Shaker High School senior Shriya Iyer is the North Colonie Kids Care recipient for January. She founded WEquality, a club committed to women’s equality and to supporting women’s causes locally.

In 10th grade, Shaker High School student Shriya Iyer founded a club that is committed to a cause she believes in deeply: empowering women.

The club, called WEquality, focuses on raising awareness of women’s equality on all levels, economically, intellectually and socially. WEquality is open to all students, Iyer said, not just young women.

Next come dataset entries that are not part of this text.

Computed values

formula; symmetry; system; experiment; theory; remark; result
W₂NiCoAs₄; P-3m1; in the CoNiW₂P₄ lattice; -; PBEsol+DMFT; -; "largest screened d-shell local moment in the paramagnetic phase 0.065 Bohr magnetons; max. d-shell μ_inst 1.283 Bohr magnetons; mass enhancement m*/m 1.104"
InPt₂Zn; Pmm2; ε_biax = +1% in the (010) plane, all other strains zero; -; HSE06; without LO-TO splitting; highest phonon wavenumber at q = 0 (without LO–TO splitting) 183 cm^-1
Li5PS; P4/mmm; -; -; r2SCAN; -; average electron effective mass 0.49 mₑ
Mg2Ge2PBi3; C2; -; -; r2SCAN; -; "lattice constant a 13.37 Å; unit cell dimension b 6.518 Å; cell parameter along the c axis 6.270 Å; calculated density 5.753 g/cm³; average nearest-neighbour interatomic distance 2.552 Å; lattice parameter β (conventional cell) 115.8 degrees"
ZrTiSb2O; C2/m; -; -; HSE06; -; calculated band gap 0.00 eV
D03 YMg₃; -; -; -; r2SCAN; -; "polycrystalline longitudinal sound velocity 5.470 km s⁻¹; aggregate shear-wave velocity VS 3.277 km s⁻¹; Debye temperature from elastic wave velocities 372.5 K"
KCoO2; P4/nmm; -; -; PET-OMat-S (machine-learned potential); not the ground state; lowest optical phonon frequency at Γ (imaginary shown as negative) 110.9 cm^-1
BeO; P6₃/m; -; BeO (P63mc): bulk modulus = 212 GPa; r2SCAN; -; bulk modulus 179 GPa
BiSnCu; F-43m; -; -; GAM; -; mean atomic volume 26.3 Å³ per atom
RhAsS; P2₁3; -; -; r2SCAN; without LO-TO splitting; highest phonon wavenumber at q = 0 (without LO–TO splitting) 384 cm^-1
ZnRhMg; Amm2; (100) in-plane biaxial strain of +3%; -; LDA; -; density of states within about 0.2 eV of the Fermi energy 0.265 states/eV per atom
GaAu₂MgCa; I-4m2; -; -; r2SCAN; -; ρ0 × λ (∥ c) 13.84 10⁻¹⁶ Ω m²
HgMg3STe3; P3m1; -; -; MS-B86bl; -; mean atomic volume 31.9 Å³ per atom
InTiHf₂C; P4/mmm; -; -; PBEsol; -; ΔEf -0.56 eV/atom
AlGaScN₃; Imm2; (001) in-plane biaxial strain of -2%; -; B1WC; -; calculated band gap 2.65 eV
In₂STe₂; I4₁md; -; -; r2SCAN; -; mean atomic volume 41.1 Å³ per atom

“When you talk about feminism many people think it’s just women fighting for rights, and some confuse it with female superiority,” said Iyer, who is now a senior. “That is why the club is named WEquality because we are all in this together – men and women – working together to fight for the cause.”

WEquality, which dedicates much of its time and effort helping organizations that support women locally, organized a winter clothing drive in the fall for Mercy House in Albany, a shelter for women who are victims of domestic violence and their children. Iyer set up a small donation bin toward the back of her English teacher’s classroom, where the club meets every other week. She asked fellow students in her English class as well as club members to donate, and was surprised by the outcome.

“Honestly, I didn’t expect many people to donate, but we actually received a lot of clothes,” Iyer said of the four large boxes that were filled. “That made me really happy because I underestimated how many coats and other items we would collect.”

Iyer and Anam Mehta, another club officer, packed the boxes and with WEquality club adviser, English teacher Kristine Wade, delivered the clothing and a $200 contribution to the women’s shelter before the Thanksgiving holiday.

“Without Shriya’s leadership, neither the club nor any of its altruistic efforts would exist,” said Wade, who recommended Iyer as a North Colonie Kids Care nominee.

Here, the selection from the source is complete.